Songs and stories are passed down through history for multifarious reasons: to entertain us, to heal us, to warn us, to teach us how to live. Anais Mitchell’s musical Hadestown combined Greek myths and folk music in a way that showed how the past could speak directly to the modern world. Her new project Bonny Light Horseman offers traditional songs in a fresh but familiar way, wrapping the listener in a comfort blanket of melodic beauty.
Mitchell formed the band with multi-instrumentalist Josh Kaufman and Fruit Bats singer Eric D. Johnson, saying in a recent interview with the Scotsman that these songs gave her ‘a place to rest’. In folk songs you can free yourself from being the central focus of the narrative and channel someone else’s spirit into your music.
Folk music is not something I was brought up on and yet these songs on first listen felt like old friends to me, as though I’d heard them in another life. The production of this album allows the songs to breathe, whisper and echo creating a sparse and spellbinding effect throughout.
The band take their name from the opening song Bonny Light Horseman, a stripped back ode to a love lost overseas. The song laments how a force beyond your control can decide your fate, using the Napoleon Bonaparte refrain to underline how powerful men have historically destroyed the lives of the innocent. Times may change but such truths remain eternal.

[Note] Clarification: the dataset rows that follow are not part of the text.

Simulation summary

r2SCAN predicts that Ti3In in Pm-3m has a net magnetization of 1.16 Bohr magnetons per atom.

DFT results

According to r2SCAN, orthorhombic ZnGeN₂ (space group Pna2₁) (temperature: 300) has a maximum directional lattice thermal conductivity at room temperature from the Boltzmann transport equation with r2SCAN of 65.15 W/m-K, a mean κ_lat at room temperature with no phonon–isotope scattering (r2SCAN phonon BTE) of 68.05 W/m-K, a four-phonon scattering fraction for heat-carrying modes at room temperature from the Boltzmann transport equation with r2SCAN of 3.6 %, a mean free path above which phonons carry half of the heat at room temperature (Boltzmann transport, r²SCAN) of 453.2 nm, an aa component of the lattice thermal conductivity tensor at room temperature (BTE with r2SCAN force constants) of 60.92 W/m-K and a κL along b at room temperature (r2SCAN, phonon BTE) of 62.96 W/m-K.

At the r²SCAN+rVV10 level, AgInAl4Te8 (space group C2) shows a maximum directional lattice thermal conductivity at room temperature from the Boltzmann transport equation with r2SCAN of 2.42 W/m-K.

At the r²SCAN+rVV10 level, Bi3 La1 Sr3 (space group R3c) (temperature: 300) shows a maximum directional lattice thermal conductivity at room temperature from the Boltzmann transport equation with r2SCAN of 1.46 W/m-K, a mean κ_lat at room temperature with no phonon–isotope scattering (r2SCAN phonon BTE) of 1.30 W/m-K, a four-phonon scattering fraction for heat-carrying modes at room temperature from the Boltzmann transport equation with r2SCAN of 6.6 %, a mean free path above which phonons carry half of the heat at room temperature (Boltzmann transport, r²SCAN) of 22.3 nm, an aa component of the lattice thermal conductivity tensor at room temperature (BTE with r2SCAN force constants) of 1.21 W/m-K and a κL along b at room temperature (r2SCAN, phonon BTE) of 1.21 W/m-K.

At the r²SCAN+rVV10 level, In1 Na1 P2 Sn1 (space group R3m) (temperature: 300) shows a maximum directional lattice thermal conductivity at room temperature from the Boltzmann transport equation with r2SCAN of 5.60 W/m-K, a mean κ_lat at room temperature with no phonon–isotope scattering (r2SCAN phonon BTE) of 4.44 W/m-K, a four-phonon scattering fraction for heat-carrying modes at room temperature from the Boltzmann transport equation with r2SCAN of 13.6 %, a mean free path above which phonons carry half of the heat at room temperature (Boltzmann transport, r²SCAN) of 25.7 nm, an aa component of the lattice thermal conductivity tensor at room temperature (BTE with r2SCAN force constants) of 5.60 W/m-K and a κL along b at room temperature (r2SCAN, phonon BTE) of 5.60 W/m-K.

At the r2SCAN level, spinel MgCo₂O₄ (temperature: 300) shows a maximum directional lattice thermal conductivity at room temperature from the Boltzmann transport equation with r2SCAN of 64.18 W/m-K, a mean κ_lat at room temperature with no phonon–isotope scattering (r2SCAN phonon BTE) of 64.94 W/m-K, a four-phonon scattering fraction for heat-carrying modes at room temperature from the Boltzmann transport equation with r2SCAN of 2.1 %, a mean free path above which phonons carry half of the heat at room temperature (Boltzmann transport, r²SCAN) of 196.6 nm, an aa component of the lattice thermal conductivity tensor at room temperature (BTE with r2SCAN force constants) of 64.18 W/m-K and a κL along b at room temperature (r2SCAN, phonon BTE) of 64.18 W/m-K.

At the r2SCAN level, Al1 F3 (space group Cmcm) shows a maximum directional lattice thermal conductivity at room temperature from the Boltzmann transport equation with r2SCAN of 13.40 W/m-K and a r2SCAN isotope effect P = (κ_pure − κ_nat)/κ_nat on the lattice thermal conductivity at room temperature of 0 %.

According to r²SCAN+rVV10, CsNaSn2Sb2 (space group R3m) has a maximum directional lattice thermal conductivity at room temperature from the Boltzmann transport equation with r2SCAN of 1.21 W/m-K.

According to r²SCAN+rVV10, Ba1 Cu2 Se2 Sn1 Te2 (space group P3₁21) (temperature: 300) has a maximum directional lattice thermal conductivity at room temperature from the Boltzmann transport equation with r2SCAN of 1.00 W/m-K, a mean κ_lat at room temperature with no phonon–isotope scattering (r2SCAN phonon BTE) of 0.99 W/m-K, a four-phonon scattering fraction for heat-carrying modes at room temperature from the Boltzmann transport equation with r2SCAN of 8.4 %, a mean free path above which phonons carry half of the heat at room temperature (Boltzmann transport, r²SCAN) of 43.7 nm, an aa component of the lattice thermal conductivity tensor at room temperature (BTE with r2SCAN force constants) of 1.00 W/m-K and a κL along b at room temperature (r2SCAN, phonon BTE) of 1.00 W/m-K.

According to r2SCAN, PtS (space group P42/mmc) (temperature: 300) has a maximum directional lattice thermal conductivity at room temperature from the Boltzmann transport equation with r2SCAN of 75.88 W/m-K, a mean κ_lat at room temperature with no phonon–isotope scattering (r2SCAN phonon BTE) of 78.87 W/m-K, a four-phonon contribution to the total scattering rate of heat-carrying phonons at room temperature (r2SCAN) of 9 %, a mean free path above which phonons carry half of the heat at room temperature (Boltzmann transport, r²SCAN) of 187.6 nm, an aa component of the lattice thermal conductivity tensor at room temperature (BTE with r2SCAN force constants) of 75.88 W/m-K and a κL along b at room temperature (r2SCAN, phonon BTE) of 75.88 W/m-K.

According to r²SCAN+rVV10, SbSe (space group Cmce) (temperature: 300) has a maximum directional lattice thermal conductivity at room temperature from the Boltzmann transport equation with r2SCAN of 2.22 W/m-K, a mean κ_lat at room temperature with no phonon–isotope scattering (r2SCAN phonon BTE) of 1.16 W/m-K, a four-phonon scattering fraction for heat-carrying modes at room temperature from the Boltzmann transport equation with r2SCAN of 18.2 % and a mean free path above which phonons carry half of the heat at room temperature (Boltzmann transport, r²SCAN) of 14.0 nm.

At the r²SCAN+rVV10 level, Cd2 Hg1 Se4 Zn1 (space group Pmn2₁) (temperature: 300) shows a maximum directional lattice thermal conductivity at room temperature from the Boltzmann transport equation with r2SCAN of 1.30 W/m-K, a mean κ_lat at room temperature with no phonon–isotope scattering (r2SCAN phonon BTE) of 1.20 W/m-K, a four-phonon contribution to the total scattering rate of heat-carrying phonons at room temperature (dispersion-corrected r2SCAN) of 32 %, a mean free path above which phonons carry half of the heat at room temperature (Boltzmann transport, r²SCAN) of 27.4 nm, an aa component of the lattice thermal conductivity tensor at room temperature (BTE with r2SCAN force constants) of 1.30 W/m-K and a κL along b at room temperature (r2SCAN, phonon BTE) of 1.06 W/m-K.
BeCd2SSe2 (Imm2); PET-OMAD-S (machine-learned potential); volume: 23 Å3/atom
C6H8N10O10 (P-1), -0.8% biaxial strain in the (010) plane; r²SCAN+D3(BJ); volume: 10 Å3/atom; vs measured: unstrained C6H8N10O10 (P-1): volume 10.11 Å³/atom (173 K, diffraction)
SnTi₃ (Pm3̄m), (110)-plane biaxial strain: -2.4%; PET-OMat-S (machine-learned potential); volume: 18 Å3/atom
ordered Ni₃Si₀.₅Ge₀.₅ (I4/mmm); PET-OMAD-S (machine-learned potential); volume: 11 Å3/atom
W4Cr9 (R-3m), -0.8% biaxial strain in the (0001) plane; HSE06; volume: 13 Å3/atom
TaCo2Al5 (I4/mmm), at 6 GPa; PBEsol; volume: 13 Å3/atom
CoSe (I4/m); MACE-MPA-0 (machine-learned potential); volume: 17 Å3/atom; vs measured: CoSe (P63/mmc): volume 15.12 Å³/atom (diffraction)
SnCdP₂ (P4̄m2); r2SCAN; volume: 25 Å3/atom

The Roving is an eerie love song, a lament for the unravelling of a relationship. Mitchell’s voice has rarely sounded more bewitching – the music is a quietly hypnotic whirlpool of beauty. On Jane Jane and Blackwaterside the mix of voices brings something special to these old songs – they become strange and unsettling, yet sublime.
Bon Iver joins the group for the gorgeous Bright Morning Star and it’s just nice to hear him sing folk music again. Final song 10,000 Miles is so affecting and eerie, I wouldn’t be surprised to find the band in some ancient faded flea market photograph like they really were time travellers from another era.
Bonny Light Horseman have reincarnated these songs as one of the best indie folk albums I’ve heard in a long time. Everything old is new again.